- [What you are asked to do] Find every line of the records that has "results" and return it.
***
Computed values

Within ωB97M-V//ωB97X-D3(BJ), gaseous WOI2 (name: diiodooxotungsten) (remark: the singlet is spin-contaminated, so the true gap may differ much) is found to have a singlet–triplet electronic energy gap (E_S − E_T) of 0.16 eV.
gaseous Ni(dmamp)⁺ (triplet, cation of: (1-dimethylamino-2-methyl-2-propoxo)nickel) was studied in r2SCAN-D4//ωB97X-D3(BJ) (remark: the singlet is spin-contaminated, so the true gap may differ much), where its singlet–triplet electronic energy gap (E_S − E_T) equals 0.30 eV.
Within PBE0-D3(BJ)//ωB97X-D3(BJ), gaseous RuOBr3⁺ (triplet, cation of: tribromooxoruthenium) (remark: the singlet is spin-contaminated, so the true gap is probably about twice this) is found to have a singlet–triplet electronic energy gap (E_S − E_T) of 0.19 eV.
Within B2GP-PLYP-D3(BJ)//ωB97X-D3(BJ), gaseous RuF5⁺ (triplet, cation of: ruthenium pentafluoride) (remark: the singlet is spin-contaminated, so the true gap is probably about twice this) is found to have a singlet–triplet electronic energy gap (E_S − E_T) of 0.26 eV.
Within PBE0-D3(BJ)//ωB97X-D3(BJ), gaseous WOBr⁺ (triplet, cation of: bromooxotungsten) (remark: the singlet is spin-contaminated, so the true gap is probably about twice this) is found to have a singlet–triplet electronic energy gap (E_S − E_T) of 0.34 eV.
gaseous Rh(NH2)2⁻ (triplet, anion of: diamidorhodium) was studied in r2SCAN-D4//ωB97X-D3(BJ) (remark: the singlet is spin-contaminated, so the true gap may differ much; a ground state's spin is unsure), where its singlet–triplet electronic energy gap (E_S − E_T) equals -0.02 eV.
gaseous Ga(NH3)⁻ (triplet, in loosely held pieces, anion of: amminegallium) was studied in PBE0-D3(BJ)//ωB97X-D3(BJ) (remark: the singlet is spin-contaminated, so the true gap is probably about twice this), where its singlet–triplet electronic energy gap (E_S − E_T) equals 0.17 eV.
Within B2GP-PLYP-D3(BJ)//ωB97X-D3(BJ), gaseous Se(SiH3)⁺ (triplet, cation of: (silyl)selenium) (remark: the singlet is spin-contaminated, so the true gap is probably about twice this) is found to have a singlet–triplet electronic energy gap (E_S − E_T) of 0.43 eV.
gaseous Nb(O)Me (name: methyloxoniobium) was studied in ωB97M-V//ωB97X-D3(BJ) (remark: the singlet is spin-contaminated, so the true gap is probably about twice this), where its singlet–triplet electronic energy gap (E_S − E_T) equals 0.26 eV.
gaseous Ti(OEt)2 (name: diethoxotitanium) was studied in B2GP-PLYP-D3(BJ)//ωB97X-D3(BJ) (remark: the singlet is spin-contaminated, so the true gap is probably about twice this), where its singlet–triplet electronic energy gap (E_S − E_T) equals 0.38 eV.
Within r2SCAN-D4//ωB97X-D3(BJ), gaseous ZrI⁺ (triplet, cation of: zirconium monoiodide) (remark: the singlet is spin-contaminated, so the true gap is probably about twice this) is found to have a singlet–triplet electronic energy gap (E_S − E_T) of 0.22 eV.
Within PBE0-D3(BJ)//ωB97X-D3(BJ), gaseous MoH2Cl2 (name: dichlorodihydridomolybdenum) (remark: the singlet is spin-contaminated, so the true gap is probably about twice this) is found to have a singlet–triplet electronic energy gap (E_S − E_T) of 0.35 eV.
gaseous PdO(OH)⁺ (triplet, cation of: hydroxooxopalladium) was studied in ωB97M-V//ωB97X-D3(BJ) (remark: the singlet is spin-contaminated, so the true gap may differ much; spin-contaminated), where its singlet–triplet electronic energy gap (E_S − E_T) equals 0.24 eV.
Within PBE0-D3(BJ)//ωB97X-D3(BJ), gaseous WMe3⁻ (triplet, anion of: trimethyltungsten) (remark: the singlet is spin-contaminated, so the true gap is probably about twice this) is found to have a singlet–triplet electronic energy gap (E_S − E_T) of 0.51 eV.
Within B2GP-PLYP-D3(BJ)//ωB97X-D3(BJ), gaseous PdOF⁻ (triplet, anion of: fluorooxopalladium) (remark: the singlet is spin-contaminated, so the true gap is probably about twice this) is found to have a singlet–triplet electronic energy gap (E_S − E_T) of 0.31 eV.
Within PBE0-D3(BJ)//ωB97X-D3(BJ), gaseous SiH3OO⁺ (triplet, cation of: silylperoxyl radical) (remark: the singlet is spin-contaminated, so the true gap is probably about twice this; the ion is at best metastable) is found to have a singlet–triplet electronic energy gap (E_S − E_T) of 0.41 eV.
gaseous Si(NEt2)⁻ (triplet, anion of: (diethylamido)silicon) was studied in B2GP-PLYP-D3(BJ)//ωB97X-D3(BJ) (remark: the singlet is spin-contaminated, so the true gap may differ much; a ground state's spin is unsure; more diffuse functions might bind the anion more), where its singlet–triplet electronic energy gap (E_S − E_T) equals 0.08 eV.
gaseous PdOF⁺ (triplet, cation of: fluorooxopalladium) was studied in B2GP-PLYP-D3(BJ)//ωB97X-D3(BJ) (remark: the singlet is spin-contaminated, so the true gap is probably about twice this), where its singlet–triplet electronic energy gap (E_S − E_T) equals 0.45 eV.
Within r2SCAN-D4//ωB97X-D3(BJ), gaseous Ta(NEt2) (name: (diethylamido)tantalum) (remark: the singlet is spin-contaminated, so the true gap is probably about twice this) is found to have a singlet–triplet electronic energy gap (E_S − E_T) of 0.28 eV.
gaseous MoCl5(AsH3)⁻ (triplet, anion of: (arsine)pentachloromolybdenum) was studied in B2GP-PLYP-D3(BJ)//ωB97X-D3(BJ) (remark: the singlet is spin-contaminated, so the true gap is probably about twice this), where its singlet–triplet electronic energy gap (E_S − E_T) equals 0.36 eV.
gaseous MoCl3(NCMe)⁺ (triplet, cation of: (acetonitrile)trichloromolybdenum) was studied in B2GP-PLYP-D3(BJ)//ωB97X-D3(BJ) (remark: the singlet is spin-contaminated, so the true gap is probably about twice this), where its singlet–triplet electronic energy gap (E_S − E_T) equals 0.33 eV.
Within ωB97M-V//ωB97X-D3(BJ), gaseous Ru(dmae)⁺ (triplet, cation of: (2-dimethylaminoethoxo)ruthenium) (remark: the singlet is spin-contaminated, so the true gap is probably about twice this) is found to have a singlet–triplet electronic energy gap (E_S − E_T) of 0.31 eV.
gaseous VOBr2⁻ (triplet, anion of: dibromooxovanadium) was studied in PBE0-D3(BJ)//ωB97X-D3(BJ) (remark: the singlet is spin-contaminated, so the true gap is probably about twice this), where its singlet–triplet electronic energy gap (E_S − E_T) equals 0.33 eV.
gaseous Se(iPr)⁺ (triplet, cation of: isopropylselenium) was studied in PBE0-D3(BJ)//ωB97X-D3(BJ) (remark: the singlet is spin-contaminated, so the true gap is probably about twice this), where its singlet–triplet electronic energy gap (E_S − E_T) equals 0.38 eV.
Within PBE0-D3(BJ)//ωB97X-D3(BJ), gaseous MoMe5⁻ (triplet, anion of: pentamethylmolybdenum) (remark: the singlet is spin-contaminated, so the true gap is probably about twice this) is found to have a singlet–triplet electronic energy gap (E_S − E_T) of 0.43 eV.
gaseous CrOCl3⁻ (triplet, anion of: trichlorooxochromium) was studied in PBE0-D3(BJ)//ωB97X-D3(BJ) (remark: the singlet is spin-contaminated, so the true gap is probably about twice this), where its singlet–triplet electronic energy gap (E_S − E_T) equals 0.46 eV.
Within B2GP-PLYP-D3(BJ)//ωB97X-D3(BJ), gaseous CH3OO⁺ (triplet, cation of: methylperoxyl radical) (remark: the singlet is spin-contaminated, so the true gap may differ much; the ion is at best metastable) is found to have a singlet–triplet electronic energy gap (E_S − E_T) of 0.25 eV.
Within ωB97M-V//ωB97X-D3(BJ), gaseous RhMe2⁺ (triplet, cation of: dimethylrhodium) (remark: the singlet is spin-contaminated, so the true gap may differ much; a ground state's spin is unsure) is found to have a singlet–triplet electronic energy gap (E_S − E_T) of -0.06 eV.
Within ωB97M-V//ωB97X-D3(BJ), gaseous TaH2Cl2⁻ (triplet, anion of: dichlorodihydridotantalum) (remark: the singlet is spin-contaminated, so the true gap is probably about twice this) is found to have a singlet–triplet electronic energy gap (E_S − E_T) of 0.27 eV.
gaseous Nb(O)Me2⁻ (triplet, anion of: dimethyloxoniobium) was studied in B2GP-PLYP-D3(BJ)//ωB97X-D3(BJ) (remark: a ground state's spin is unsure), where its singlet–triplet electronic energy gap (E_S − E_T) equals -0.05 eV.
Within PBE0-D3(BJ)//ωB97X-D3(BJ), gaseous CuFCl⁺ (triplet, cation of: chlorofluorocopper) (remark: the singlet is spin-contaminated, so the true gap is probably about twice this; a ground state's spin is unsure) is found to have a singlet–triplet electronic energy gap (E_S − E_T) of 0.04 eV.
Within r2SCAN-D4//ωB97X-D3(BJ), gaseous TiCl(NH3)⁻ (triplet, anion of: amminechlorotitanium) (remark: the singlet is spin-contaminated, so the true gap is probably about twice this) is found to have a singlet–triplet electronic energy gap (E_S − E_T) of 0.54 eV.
***
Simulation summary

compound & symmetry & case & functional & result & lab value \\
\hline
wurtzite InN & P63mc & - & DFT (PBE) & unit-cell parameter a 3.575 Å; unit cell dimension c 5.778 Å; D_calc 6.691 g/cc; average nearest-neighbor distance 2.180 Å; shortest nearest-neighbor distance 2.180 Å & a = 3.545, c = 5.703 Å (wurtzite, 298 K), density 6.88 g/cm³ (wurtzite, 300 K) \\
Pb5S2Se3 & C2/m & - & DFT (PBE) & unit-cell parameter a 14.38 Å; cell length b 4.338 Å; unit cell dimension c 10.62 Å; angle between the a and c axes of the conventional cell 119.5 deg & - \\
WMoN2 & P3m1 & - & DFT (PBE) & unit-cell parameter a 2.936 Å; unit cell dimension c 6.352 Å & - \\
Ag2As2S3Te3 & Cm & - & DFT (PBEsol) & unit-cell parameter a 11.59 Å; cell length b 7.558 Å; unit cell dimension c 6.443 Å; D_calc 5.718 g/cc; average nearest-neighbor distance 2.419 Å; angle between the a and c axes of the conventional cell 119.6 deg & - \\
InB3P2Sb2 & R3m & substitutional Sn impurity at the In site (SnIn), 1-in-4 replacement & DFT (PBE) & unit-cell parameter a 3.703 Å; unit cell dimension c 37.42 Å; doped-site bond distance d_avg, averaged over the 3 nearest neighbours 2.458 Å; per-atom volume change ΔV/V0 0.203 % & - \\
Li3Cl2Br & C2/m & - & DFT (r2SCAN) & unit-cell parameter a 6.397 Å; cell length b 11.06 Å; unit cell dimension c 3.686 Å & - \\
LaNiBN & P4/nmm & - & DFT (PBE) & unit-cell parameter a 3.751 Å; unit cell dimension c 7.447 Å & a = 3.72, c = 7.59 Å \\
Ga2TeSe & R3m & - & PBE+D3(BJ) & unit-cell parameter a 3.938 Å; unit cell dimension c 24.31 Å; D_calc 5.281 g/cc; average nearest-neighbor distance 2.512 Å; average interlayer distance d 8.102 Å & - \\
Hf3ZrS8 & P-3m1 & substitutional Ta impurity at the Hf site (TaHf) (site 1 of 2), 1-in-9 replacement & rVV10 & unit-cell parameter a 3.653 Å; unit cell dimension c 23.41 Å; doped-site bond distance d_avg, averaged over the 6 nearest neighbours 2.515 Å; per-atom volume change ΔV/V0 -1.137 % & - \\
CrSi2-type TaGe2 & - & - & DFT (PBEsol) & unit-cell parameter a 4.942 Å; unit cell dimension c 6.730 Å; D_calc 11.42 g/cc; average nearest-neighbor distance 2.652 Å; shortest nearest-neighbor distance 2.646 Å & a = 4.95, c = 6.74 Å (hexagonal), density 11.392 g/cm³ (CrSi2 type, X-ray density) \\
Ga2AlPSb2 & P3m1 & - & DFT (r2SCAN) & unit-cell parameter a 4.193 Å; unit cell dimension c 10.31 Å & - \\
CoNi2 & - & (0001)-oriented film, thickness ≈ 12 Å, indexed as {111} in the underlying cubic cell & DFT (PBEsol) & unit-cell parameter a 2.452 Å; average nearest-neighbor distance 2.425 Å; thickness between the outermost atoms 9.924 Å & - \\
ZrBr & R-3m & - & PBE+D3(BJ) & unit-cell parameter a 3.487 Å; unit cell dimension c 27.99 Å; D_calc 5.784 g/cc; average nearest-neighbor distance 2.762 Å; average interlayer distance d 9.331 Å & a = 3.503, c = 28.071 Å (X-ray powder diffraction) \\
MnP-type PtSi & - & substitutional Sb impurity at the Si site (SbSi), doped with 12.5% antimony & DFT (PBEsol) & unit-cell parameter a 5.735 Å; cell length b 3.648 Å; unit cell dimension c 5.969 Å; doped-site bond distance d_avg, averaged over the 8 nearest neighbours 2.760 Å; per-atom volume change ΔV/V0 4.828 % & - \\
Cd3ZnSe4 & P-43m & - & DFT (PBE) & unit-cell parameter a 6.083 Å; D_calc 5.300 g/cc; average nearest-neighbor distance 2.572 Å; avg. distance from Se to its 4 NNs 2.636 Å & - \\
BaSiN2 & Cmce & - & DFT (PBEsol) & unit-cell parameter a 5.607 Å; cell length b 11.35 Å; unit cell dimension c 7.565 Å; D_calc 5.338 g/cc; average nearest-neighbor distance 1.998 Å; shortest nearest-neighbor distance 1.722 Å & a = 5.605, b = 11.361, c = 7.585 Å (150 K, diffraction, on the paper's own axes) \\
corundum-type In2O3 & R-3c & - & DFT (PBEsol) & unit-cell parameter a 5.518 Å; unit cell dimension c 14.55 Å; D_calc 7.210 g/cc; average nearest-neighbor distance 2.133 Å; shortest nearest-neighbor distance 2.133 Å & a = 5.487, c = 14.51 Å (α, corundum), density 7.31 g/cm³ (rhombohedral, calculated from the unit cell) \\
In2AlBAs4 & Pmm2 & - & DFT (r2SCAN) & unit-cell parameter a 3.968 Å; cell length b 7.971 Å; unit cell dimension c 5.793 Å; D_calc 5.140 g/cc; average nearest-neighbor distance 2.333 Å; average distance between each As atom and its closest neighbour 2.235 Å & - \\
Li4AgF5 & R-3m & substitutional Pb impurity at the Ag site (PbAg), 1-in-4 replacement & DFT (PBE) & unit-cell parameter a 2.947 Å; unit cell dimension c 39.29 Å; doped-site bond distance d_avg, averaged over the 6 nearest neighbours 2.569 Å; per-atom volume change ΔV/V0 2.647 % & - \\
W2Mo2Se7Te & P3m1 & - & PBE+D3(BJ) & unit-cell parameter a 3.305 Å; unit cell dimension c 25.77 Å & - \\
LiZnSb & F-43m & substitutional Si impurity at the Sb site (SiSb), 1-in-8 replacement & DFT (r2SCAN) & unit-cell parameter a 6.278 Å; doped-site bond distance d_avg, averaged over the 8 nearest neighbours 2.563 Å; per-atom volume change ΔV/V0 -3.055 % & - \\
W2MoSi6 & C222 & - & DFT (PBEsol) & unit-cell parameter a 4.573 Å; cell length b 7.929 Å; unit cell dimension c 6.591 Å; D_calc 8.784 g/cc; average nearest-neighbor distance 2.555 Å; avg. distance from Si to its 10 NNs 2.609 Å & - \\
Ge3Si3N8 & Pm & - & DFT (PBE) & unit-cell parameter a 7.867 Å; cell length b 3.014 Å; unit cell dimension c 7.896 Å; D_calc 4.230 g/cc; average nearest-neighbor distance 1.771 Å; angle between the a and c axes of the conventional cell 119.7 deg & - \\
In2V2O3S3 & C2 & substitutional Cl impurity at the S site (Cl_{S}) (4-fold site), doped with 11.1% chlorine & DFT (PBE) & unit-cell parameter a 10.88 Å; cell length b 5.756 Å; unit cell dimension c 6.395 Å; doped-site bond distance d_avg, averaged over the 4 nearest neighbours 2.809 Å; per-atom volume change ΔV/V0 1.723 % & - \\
***
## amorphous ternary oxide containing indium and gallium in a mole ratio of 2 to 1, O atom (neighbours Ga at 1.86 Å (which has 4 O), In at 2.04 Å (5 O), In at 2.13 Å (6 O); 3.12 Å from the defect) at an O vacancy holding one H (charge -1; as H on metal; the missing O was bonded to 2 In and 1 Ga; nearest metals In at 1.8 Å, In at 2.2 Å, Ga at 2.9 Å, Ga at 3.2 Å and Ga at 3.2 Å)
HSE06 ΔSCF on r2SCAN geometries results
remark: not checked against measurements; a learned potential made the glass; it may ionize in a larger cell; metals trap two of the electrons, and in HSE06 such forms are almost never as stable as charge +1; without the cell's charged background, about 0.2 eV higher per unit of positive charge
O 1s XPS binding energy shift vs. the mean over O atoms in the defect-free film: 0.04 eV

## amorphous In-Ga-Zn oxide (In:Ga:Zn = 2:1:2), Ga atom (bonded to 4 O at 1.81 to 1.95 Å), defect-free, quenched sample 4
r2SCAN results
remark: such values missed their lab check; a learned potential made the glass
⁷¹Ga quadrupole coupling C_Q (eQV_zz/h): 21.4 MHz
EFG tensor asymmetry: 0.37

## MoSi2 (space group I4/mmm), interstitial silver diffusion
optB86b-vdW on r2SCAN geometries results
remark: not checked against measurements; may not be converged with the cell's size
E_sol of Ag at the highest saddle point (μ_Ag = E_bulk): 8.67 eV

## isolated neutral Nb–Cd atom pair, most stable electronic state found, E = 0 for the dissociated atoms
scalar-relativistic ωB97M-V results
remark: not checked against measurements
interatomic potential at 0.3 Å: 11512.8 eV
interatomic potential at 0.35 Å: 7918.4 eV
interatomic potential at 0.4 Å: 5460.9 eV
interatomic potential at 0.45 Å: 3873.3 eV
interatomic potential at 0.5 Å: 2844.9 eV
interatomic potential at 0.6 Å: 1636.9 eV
***
- [Reply]
HSE06 ΔSCF on r2SCAN geometries results
r2SCAN results
optB86b-vdW on r2SCAN geometries results
scalar-relativistic ωB97M-V results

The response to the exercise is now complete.